Saga has something similar in the form of her “Mind Place” a spot you can return to at any time and sort through details she has collected. You place these on the wall in the stereotypical thumbtacks and red string manner, but correctly placing elements end up unlocking dialog elements and changes your current in-game objectives. This is either going to be something you find really cool or something that frustrates you endlessly, because without placing certain items on the investigation board… you won’t have specific interactable objects appear in the world. There are dialog prompts that will not appear unless you have done the work in your Mind Place in order to reach the logical leap that triggers Saga to ask it. I do somewhat wish there was an “autoplace” option, because if you have somehow fumbled your way to a solution without using the investigation board… the game will do this for you to close out a case.

The best thing for me personally about the game is that it continues to expand out the shared Remedyverse. For example, there is a lot of involvement in the plotline by the Federal Bureau of Control, which gives hints towards the current state of that game universe as I am sure we are heading to Control 2. There are plenty of name-drops from the history of the past games… and I am pretty certain that Sherrif Tim Breaker is supposed to be Jack Joyce from Quantum Break, and similarly Warlin Door is a reference to Martin Hatch from that game as well. The awkward thing about the Remedyverse is that some of the ties will always be a bit tentative because Remedy does not own the rights to a handful of games. Max Payne for example is owned by Rockstar and Quantum Break by Microsoft… and while everyone is pretty certain that Alex Casey is Max Payne that revelation will never quite be as concrete as we might want.

The highlight of the game for me however is the return of Ahti the Janitor. In Control, we ended that game pretty sure that Ahti was some sort of god or at least a multi-dimensional being. Alan Wake II does nothing to dissuade us of this line of thinking as Ahti appears both in The Dark Place and Bright Falls interacting with Saga and Alan. Ahti is a hero from the epic poem The Kalevala (also name-checked in the game) and Ahto is the Finnish god of the sea… so I feel like the Ahti we interact with is somewhere between these. In Control Ahti talks about wanting to go on a much-needed vacation, and I am wondering if the events of Alan Wake II are in fact that “vacation” because he knew he was needed here to see both sides of this tale to its conclusion.

So the question I have been asked already is whether or not I feel like you can enjoy Alan Wake 2 without having played through the rest of the Remedyverse. On a surface level yes, I think you could enjoy yourself or at least enjoy it from the aspect of a very well-designed game. However, it won’t mean as much to you as it has to me, given that you will be missing a bounty of subtle references to the greater Remedyverse and the events of the past. I don’t think this game requires the understanding of these to make your way through the story. It explains enough detail as needed because a lot of your perspective comes from Saga an outsider to Bright Falls and Alan Wake who has had his memory damaged and is very much an unreliable narrator.

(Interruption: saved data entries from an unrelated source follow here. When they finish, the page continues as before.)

O 0.745 9.534 7.479
H 6.773 5.905 7.679
O 9.882 7.999 7.74
O 7.698 6.181 7.752
O 4.599 10.291 7.785
O 2.536 0.328 8.125
O 4.84 5.154 8.054
Ta 2.679 9.712 8.248
Ta 3.183 6.081 8.387
O 7.596 0.341 8.471
O 9.711 10.951 8.577
H 5.228 4.593 8.747
O 1.61 5.16 8.701
O 10.525 2.332 8.774
O 10.202 5.142 8.752
Ta 9.133 6.652 8.841
O 3.209 7.957 8.753
Ta 5.841 0.005 9.033
O 1.934 2.64 8.963
Ta 10.502 9.309 9.037
O 4.866 1.625 9.154
Ta 9.224 1.087 9.33
Ta 0.371 3.85 9.551
O 7.918 2.576 9.663
O 1.227 9.525 9.707
Ta 3.028 1.444 9.814
O 8.508 8.423 9.819
O 3.427 10.754 9.916
O -0.254 7.551 10.129
O 3.652 5.793 10.381
O 8.093 5.995 10.474
O 5.946 4.169 10.618
O 5.814 10.594 10.649
Ta 7.89 4.029 10.814
O 9.86 3.814 10.904
O 9.649 0.663 11.041
O 5.704 8.032 10.97
O 10.435 9.963 11.014
O 1.763 1.004 11.234
O 3.557 2.826 11.165
O 1.224 3.877 11.188
Ta 7.494 7.897 11.373
O 2.809 8.551 11.393
Ta 4.334 4.609 11.546
Ta 0.824 8.457 11.521
Ta 4.385 9.52 11.635
Ta 0.23 0.001 12.221
O 1.22 6.702 12.292
O 7.724 9.399 12.472
O 3.755 11.227 12.508
O -0.057 2.028 12.555
O 8.005 3.513 12.584
Ta 1.944 2.704 12.718
O 10.271 8.091 12.748
O 1.006 9.994 12.709
O 5.392 5.5 12.884
Ta 10.039 3.594 12.976
O 2.935 4.595 12.956
O 9.963 5.436 12.986
O 7.722 6.833 13.005
O 4.834 9.037 13.357
O 3.521 2.297 13.733
O 9.704 11.102 13.695
O 1.603 0.867 13.753
O 0.788 3.927 13.819
Ta 1.725 5.875 13.888
Ta 3.452 0.347 14.09
Ta 9.673 7.01 14.095
O 2.97 7.243 14.153
Ta 8.207 10.145 14.177
O 6.701 11.291 14.237
Ta 6.499 5.959 14.327
O 9.382 3.172 14.746
O 0.197 6.614 14.909
O 8.688 8.477 14.97
O 2.857 10.065 15.005
O 8.347 5.681 15.161
O 5.616 7.238 15.23
Ta 3.964 8.511 15.193
O 6.288 4.312 15.288
O 4.812 0.801 15.438
H 3.005 4.361 15.702
O 2.502 5.184 15.74
Ta 8.025 3.765 15.892
Ta 6.511 0.325 16.042
O 5.347 9.745 16.2
O 8.014 10.752 16.16
O 7.333 2.035 16.259
O 3.343 7.751 16.743
H 4.377 3.376 16.922
H 8.324 10.226 16.902
H 0.345 8.173 17.103
H 5.506 9.426 17.097
Al 2.76 6.144 17.329
H 0.297 5.663 17.523
O 8.606 4.215 17.618
H 5.188 5.578 17.84
H 9.253 4.869 17.904
O 6.42 0.069 17.961
C 4.245 3.638 17.978
C 0.944 6.33 18.114
C 0.359 7.75 18.111
C 4.239 5.159 18.201
H 3.314 3.17 18.313
H 5.059 3.132 18.512
H 10.462 7.794 18.5
H 6.802 0.699 18.576
H 0.961 8.427 18.722
H 0.93 5.929 19.136
H 4.234 5.362 19.28

A slab (AlC4H21O66Ta24), relaxed in r2SCAN+rVV10 with the first 49 atoms held:
116
Lattice="11.1278 0 0 -0.443 11.4116 0 0 0 30" pbc="T T F"
H 3.724 9.519 6
H 2.882 7.387 6.176
O 2.842 9.295 6.318
O 2.924 6.495 6.567
H 0.595 9.244 6.573
H 1.854 0.684 7.546
O 0.745 9.534 7.479
H 6.773 5.905 7.679
O 9.882 7.999 7.74
O 7.698 6.181 7.752
O 4.599 10.292 7.785
O 2.536 0.328 8.125
O 4.84 5.154 8.054
Ta 2.679 9.712 8.248
Ta 3.183 6.081 8.387
O 7.596 0.341 8.471
O 9.711 10.951 8.577
H 5.228 4.592 8.747
O 1.61 5.16 8.701
O 10.525 2.332 8.774
O 10.202 5.142 8.752
Ta 9.133 6.652 8.841
O 3.209 7.957 8.753
Ta 5.841 0.005 9.033
O 1.934 2.64 8.963
Ta 10.502 9.309 9.037
O 4.866 1.625 9.154
Ta 9.224 1.087 9.33
Ta 0.372 3.85 9.551
O 7.918 2.576 9.663
O 1.227 9.526 9.707
Ta 3.028 1.444 9.814
O 8.508 8.423 9.819
O 3.427 10.754 9.916
O -0.254 7.551 10.128
O 3.652 5.792 10.381
O 8.093 5.994 10.474
O 5.946 4.169 10.618
O 5.814 10.594 10.649
Ta 7.89 4.029 10.814
O 9.86 3.814 10.904
O 9.649 0.663 11.041
O 5.704 8.032 10.97
O 10.435 9.963 11.014
O 1.763 1.004 11.234
O 3.557 2.826 11.165
O 1.224 3.877 11.188
Ta 7.494 7.897 11.373
O 2.809 8.551 11.393
Ta 4.334 4.612 11.549
Ta 0.824 8.458 11.523
Ta 4.387 9.513 11.63
Ta 0.228 0.004 12.221
O 1.223 6.709 12.309
O 7.73 9.405 12.461
O 3.754 11.219 12.511
O -0.054 2.034 12.556
O 8.012 3.522 12.59
Ta 1.948 2.702 12.717
O 1.009 9.998 12.709
O 10.272 8.099 12.751
O 5.389 5.515 12.878
Ta 10.044 3.604 12.979
O 2.938 4.588 12.962
O 9.981 5.445 12.988
O 7.725 6.836 12.999
O 4.822 9.012 13.343
O 3.529 2.283 13.734
O 9.703 11.111 13.696
O 1.603 0.866 13.756
O 0.798 3.924 13.827
Ta 1.723 5.871 13.901
Ta 3.45 0.339 14.088
Ta 9.675 7.02 14.1
O 2.998 7.205 14.163
Ta 8.198 10.156 14.164
O 6.705 11.291 14.231
Ta 6.5 5.966 14.321
O 9.407 3.207 14.763
O 0.196 6.632 14.92
O 8.671 8.483 14.968
O 2.865 10.058 15.03
O 8.347 5.696 15.146
O 5.639 7.247 15.247
Ta 3.963 8.508 15.195
O 6.289 4.323 15.28
O 4.814 0.769 15.443
H 2.879 4.308 15.752
O 2.459 5.178 15.773
Ta 8.026 3.786 15.89
Ta 6.519 0.346 16.056
O 5.417 9.695 16.114
O 7.351 2.036 16.183
O 7.994 10.754 16.17
H 6.066 9.105 16.515
O 3.367 7.734 16.747
H 4.375 3.325 16.779
H 8.399 10.33 16.93
Al 2.864 6.116 17.346
H 0.137 4.554 17.536
O 8.489 4.233 17.636
H 5.319 5.47 17.71
C 4.307 3.564 17.847
H 0.533 7.027 17.794
O 6.343 0.173 17.951
H 9.32 4.509 18.051
C 4.37 5.08 18.103
H 3.375 3.125 18.218
H 5.124 3.012 18.324
C 1.162 6.303 18.327
C 0.392 4.993 18.509
H 5.473 10.888 18.451
H 0.973 4.237 19.043
H 10.599 5.129 19.102
H 4.423 5.255 19.185
H 1.353 6.751 19.311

What you are left with is a very well-crafted and honestly scary game, but if you have bounced off other remedy games… then Alan Wake II might not be for you.

While I am taking this break from Audiobooks, I plan on playing through a handful of other narrative games but for the moment… this is absolutely my game of the year. I mean as I said before I am already sold on the Remedy style of storytelling and feel like this is probably their best game to date. While I enjoyed the action combat of Control more, the storytelling here is phenomenal. They really have nailed blending live-action sequences with game sequences and making the combination greater than the parts. The game as a whole is very much an experience that needs to be played to be truly appreciated.